Susan Krawitz on Viva, Rose! (1 of 2)

vrcover3My cyber-writing-friend and colleague Susan Krawitz celebrates the publication of her middle grade novel Viva Rose! She has a few things to say about family tall tales and their transformation into a fascinating story for young readers. 

[Uma] Viva Rose began with a family story—tell me that story. 

[Susan] When I was a kid, two of my grandfather’s sisters lived together in a big house in Bensonhurst Brooklyn. It happened to be the same house Moe, Curley and Shemp of the Three Stooges grew up in, but that’s another story altogether. Anyway, when the family would gather there for holidays, my wacky uncle Sheldon liked to tell the kid-crowd stories of my grandfather’s cousins Rose and Abraham Solomon who, in the 1920s and 30s, used to visit from their home in San Antonio Texas. Rose had a lovely singing voice, and always came bearing gifts, and Abe wore full cowboy regalia so he could look like a rube and pool-shark the locals at the billiards hall. Uncle Sheldon said he played chess on horseback—balancing a board? Play-acting a knight? It wasn’t clear. But the wildest tale of all was that he’d joined Pancho Villa’s army during the Mexican Revolution of the early 1900s. 

serapesombreroBut were these stories true, or was Uncle Sheldon just entertaining the kids? Great-Aunt Edie did have a Mexican serape draped on a chair in her room, and a sombrero hanging on her wall. At any rate, the tales of our Russian/Jewish immigrant cowboy relative were fun to think about, and the serape and sombrero made me curious. 30 years ago I gave my sister, who’s a historian, a T-shirt with a picture of Pancho Villa’s gang on it, and we joked about which bandido might be our cousin. And then she came back from a trip to San Antonio with a printout of a 1932 newspaper article she’d found in the library’s microfiche that confirmed our family’s Abraham legends and created some new ones as well. 
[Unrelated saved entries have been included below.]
Relaxed structures: Ni3Si

In Ni3Si, one Ni atom in 18 was replaced by Al, Fe or Pt. All runs used one cell of 24 atoms, in which the atoms and the lattice relaxed.

Ni3Si (P63/mmc), relaxed in r2SCAN:
{"group": "P6_3/mmc", "cell": {"a": 4.934, "c": 3.954}, "sites": [["Ni", "6h", 0.1681, 0.3362, 0.75], ["Si", "2c", "1/3", "2/3", 0.25]]}

Ni3Si (P63/mmc), relaxed in PBEsol:
{"group": "P6_3/mmc", "cell": {"a": 4.93, "c": 3.949}, "sites": [["Ni", "6h", 0.1679, 0.3358, 0.75], ["Si", "2c", "1/3", "2/3", 0.25]]}

Ni3Si (P63/mmc), relaxed in HSE06:
{"group": "P6_3/mmc", "cell": {"a": 4.932, "c": 3.947}, "sites": [["Ni", "6h", 0.1687, 0.3375, 0.25], ["Si", "2d", "1/3", "2/3", 0.75]]}

Al substituting for Ni in Ni3Si (P63/mmc), 1 in 18, relaxed in r2SCAN:
24
Lattice="-4.9834 0 -3.9893 2.4937 4.2494 -3.9918 2.4937 -4.2494 -3.9918" pbc="T T T"
Ni 0.013 -1.401 -8.995
Ni -1.246 0.709 -8.954
Ni 1.284 0.82 -8.965
Si -0.004 -2.893 -7.071
Ni -2.49 -2.855 -6.983
Ni -1.261 -0.771 -6.961
Ni 1.257 -0.751 -6.987
Ni 3.717 -0.71 -7.016
Si -2.49 1.414 -6.983
Ni -0.004 1.399 -6.963
Ni -1.22 3.539 -6.953
Si 2.502 1.357 -6.898
Ni 1.213 -3.429 -5.004
Si -2.611 -1.429 -4.967
Si 2.614 -1.429 -5.011
Al 0.002 -1.283 -4.989
Ni -3.734 0.709 -5.013
Ni -1.293 0.725 -5.003
Ni 1.297 0.725 -4.974
Si 0.002 2.831 -4.989
Ni 2.484 2.848 -4.974
Ni -1.254 -0.751 -2.99
Ni 1.264 -0.771 -3.016
Ni 0.007 1.399 -3.014

Al substituting for Ni in Ni3Si (P63/mmc), 1 in 18, relaxed in PBEsol:
24
Lattice="-4.9784 0 -3.9834 2.492 4.2479 -3.9869 2.492 -4.2479 -3.9869" pbc="T T T"
Ni 0.015 -1.4 -8.982
Ni 1.283 0.815 -8.954
Ni -1.24 0.707 -8.942
Si -0.004 -2.894 -7.064
Ni -2.487 -2.852 -6.974
Ni -1.256 -0.767 -6.953
Ni 1.257 -0.748 -6.978
Ni 3.718 -0.709 -7.006
Si -2.487 1.414 -6.974
Ni 0 1.398 -6.954
Si 2.5 1.354 -6.887
Ni -1.221 3.538 -6.945
Ni 1.213 -3.433 -4.997
Si -2.612 -1.43 -4.961
Si 2.616 -1.43 -5.003
Al 0.002 -1.281 -4.982
Ni -3.733 0.707 -5.006
Ni -1.29 0.725 -4.999
Ni 1.295 0.725 -4.965
Si 0.002 2.831 -4.982
Ni 2.481 2.848 -4.969
Ni 1.261 -0.767 -3.011
Ni -1.252 -0.748 -2.987
Ni 0.004 1.398 -3.01

Al substituting for Ni in Ni3Si (P63/mmc), 1 in 18, relaxed in HSE06:
24
Lattice="-4.9814 0 -3.9937 2.4961 4.237 -4.0003 2.4961 -4.237 -4.0003" pbc="T T T"
Ni 0.021 -1.397 -9.02
Ni -1.249 0.706 -8.964
Ni 1.295 0.857 -8.969
Si -0.002 -2.892 -7.097
Ni -2.486 -2.854 -6.994
Ni -1.259 -0.787 -6.965
Ni 1.256 -0.759 -6.997
Ni 3.706 -0.704 -7.039
Si -2.486 1.41 -6.994
Ni -0.011 1.395 -6.964
Ni -1.201 3.533 -6.956
Si 2.507 1.345 -6.898
Ni 1.21 -3.38 -5.027
Si -2.632 -1.435 -4.967
Si 2.641 -1.435 -5.028
Al 0.004 -1.253 -4.998
Ni -3.723 0.706 -5.025
Ni -1.301 0.718 -5.009
Ni 1.31 0.718 -4.986
Si 0.004 2.819 -4.998
Ni 2.484 2.84 -4.976
Ni -1.247 -0.759 -2.998
Ni 1.268 -0.787 -3.03
Ni 0.02 1.395 -3.031

Fe substituting for Ni in Ni3Si (P63/mmc), 1 in 18, spin-polarized, relaxed in r2SCAN:
24
Lattice="-4.9589 0 -3.9778 2.4824 4.2629 -3.9815 2.4824 -4.2629 -3.9815" pbc="T T T"
Ni 0.009 -1.415 -8.963
Ni -1.24 0.711 -8.932
Ni 1.272 0.776 -8.943
Si -0.001 -2.888 -7.038
Ni -2.477 -2.847 -6.964
Ni 1.248 -0.737 -6.961
Ni 3.707 -0.711 -6.988
Si -2.477 1.423 -6.964
Ni 0.004 1.422 -6.95
Ni -1.251 -0.751 -6.944
Si 2.488 1.375 -6.894
Ni -1.22 3.552 -6.944
Ni 1.215 -3.487 -4.989
Si -2.554 -1.429 -4.957
Fe 0.002 -1.351 -4.975
Si 2.559 -1.429 -4.994
Ni -3.714 0.711 -4.996
Ni -1.268 0.726 -4.99
Ni 1.273 0.726 -4.96
Si 0.002 2.84 -4.975
Ni 2.479 2.848 -4.969
Ni 1.256 -0.751 -3.007
Ni -1.243 -0.737 -2.99
Ni 0 1.422 -3

Fe substituting for Ni in Ni3Si (P63/mmc), 1 in 18, spin-polarized, relaxed in PBEsol:
24
Lattice="-4.9219 0 -3.9653 2.4568 4.2789 -3.9601 2.4568 -4.2789 -3.9601" pbc="T T T"
Ni -0.009 -1.435 -8.917
Ni -1.243 0.712 -8.907
Ni 1.24 0.721 -8.919
Si -0.004 -2.874 -6.969
Ni -2.464 -2.837 -6.935
Ni -1.239 -0.719 -6.928
Ni 1.221 -0.711 -6.932
Ni 3.675 -0.717 -6.934
Si -2.464 1.428 -6.935
Ni 0.005 1.446 -6.938
Si 2.454 1.405 -6.895
Ni -1.225 3.562 -6.931
Fe -0.003 -1.437 -4.952
Si 2.461 -1.424 -4.956
Ni -3.686 0.712 -4.963
Ni -1.239 0.722 -4.964
Si -0.003 2.848 -4.952
Ni 1.21 -3.558 -4.945
Si -2.468 -1.424 -4.949
Ni 1.232 0.722 -4.94
Ni 2.459 2.844 -4.948
Ni -1.228 -0.711 -2.972
Ni 1.232 -0.719 -2.976
Ni -0.012 1.446 -2.967

Pt substituting for Ni in Ni3Si (P63/mmc), 1 in 18, relaxed in r2SCAN:
24
Lattice="-4.9767 0 -3.9935 2.4747 4.3205 -3.9766 2.4747 -4.3205 -3.9766" pbc="T T T"
Ni 1.213 0.648 -9.007
Ni -1.269 0.734 -8.973
Ni -0.013 -1.462 -8.943
Si -0.02 -2.931 -7.015
Ni -2.5 -2.849 -6.975
Ni -1.285 -0.676 -7.019
Ni 1.284 -0.677 -7.003
Si -2.5 1.446 -6.975
Ni 0.02 1.47 -6.999
Ni -1.271 3.56 -6.998
Ni 3.723 -0.761 -6.935
Si 2.472 1.389 -6.917
Pt -0.011 -1.467 -4.978
Si -2.555 -1.443 -4.99
Si 2.532 -1.443 -4.966
Ni -3.731 0.734 -4.977
Ni -1.265 0.778 -5.005
Ni 1.242 0.778 -4.951
Si -0.011 2.869 -4.978
Ni 2.465 2.859 -4.989
Ni 1.239 -3.672 -4.926
Ni -1.307 -0.677 -2.952
Ni -0.043 1.47 -2.957
Ni 1.263 -0.676 -2.937

Pt substituting for Ni in Ni3Si (P63/mmc), 1 in 18, relaxed in PBEsol:
24
Lattice="-4.9718 0 -3.9866 2.473 4.3145 -3.9706 2.473 -4.3145 -3.9706" pbc="T T T"
Ni -1.265 0.731 -8.958
Ni 1.212 0.651 -8.989
Ni -0.013 -1.457 -8.93
Si -0.019 -2.926 -7.003
Ni -2.497 -2.849 -6.963
Ni -1.282 -0.677 -7.005
Ni 1.28 -0.677 -6.991
Si -2.497 1.443 -6.963
Ni 0.018 1.465 -6.986
Ni -1.269 3.558 -6.984
Ni 3.721 -0.757 -6.926
Si 2.471 1.388 -6.908
Pt -0.011 -1.462 -4.97
Si -2.551 -1.442 -4.981
Si 2.53 -1.442 -4.958
Ni -3.728 0.731 -4.969
Ni -1.262 0.775 -4.995
Si -0.011 2.866 -4.97
Ni 2.464 2.857 -4.981
Ni 1.24 -3.663 -4.921
Ni 1.241 0.775 -4.945
Ni -0.04 1.465 -2.954
Ni -1.302 -0.677 -2.949
Ni 1.26 -0.677 -2.935

Pt substituting for Ni in Ni3Si (P63/mmc), 1 in 18, relaxed in HSE06:
24
Lattice="-4.9798 0 -3.9989 2.4592 4.3256 -3.9607 2.4592 -4.3256 -3.9607" pbc="T T T"
Ni 1.198 0.636 -9.011
Ni -1.298 0.74 -8.954
Ni -0.031 -1.474 -8.909
Si -0.041 -2.942 -7.005
Ni -2.515 -2.837 -6.966
Ni -1.303 -0.668 -7.003
Ni 1.274 -0.659 -6.982
Si -2.515 1.448 -6.966
Ni 0.028 1.486 -6.996
Ni -1.293 3.542 -7.005
Ni 3.701 -0.784 -6.89
Si 2.449 1.383 -6.889
Pt -0.026 -1.482 -4.967
Si -2.567 -1.443 -4.994
Ni -3.733 0.74 -4.978
Ni -1.271 0.783 -5.009
Si -0.026 2.871 -4.967
Ni 2.439 2.851 -4.986
Ni 1.21 -3.689 -4.883
Si 2.516 -1.443 -4.94
Ni 1.22 0.783 -4.925
Ni -1.326 -0.659 -2.952
Ni 1.252 -0.668 -2.931
Ni -0.079 1.486 -2.937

[Uma] I happen to know a little something about how you began thinking about turning this history into a book for young readers. Will you tell that story? 

[Susan] I can truthfully say that the kernel of this story was the very first one that lodged in my heart and urged me to write it as a novel. I tried it as Abraham’s story first, but that tack didn’t seem to have much steam. And then, Uma, our mutual friend, Audrey Couloumbis sold a pair of middle grade Western novels featuring fabulous female protagonist (The Misadventures of Maude March and Maude March on the Run!). You and I were in an online critique group with Audrey at that time, and she said to us, “Who has an idea for a Western?” Both you and I raised our hands.

[Uma] Well, I kind of raised my hand. You were more enthusiastic.

[Susan] When I came up with a plot idea that made a thirteen-year-old Rose the protagonist, the story engine really began to chug. That happened more years back than I care to admit, but I was so delighted to discover recently that you also grew a book from that conversation, and it will be published right around the same time as Viva, Rose! 

[Uma] Not a Western, but set in the western United States, and also historical, yes.  

[Susan] Doris Lessing said, "In the writing process, the more a thing cooks, the better." 

[Uma] Too true. Thank you, Susan. More in Part 2.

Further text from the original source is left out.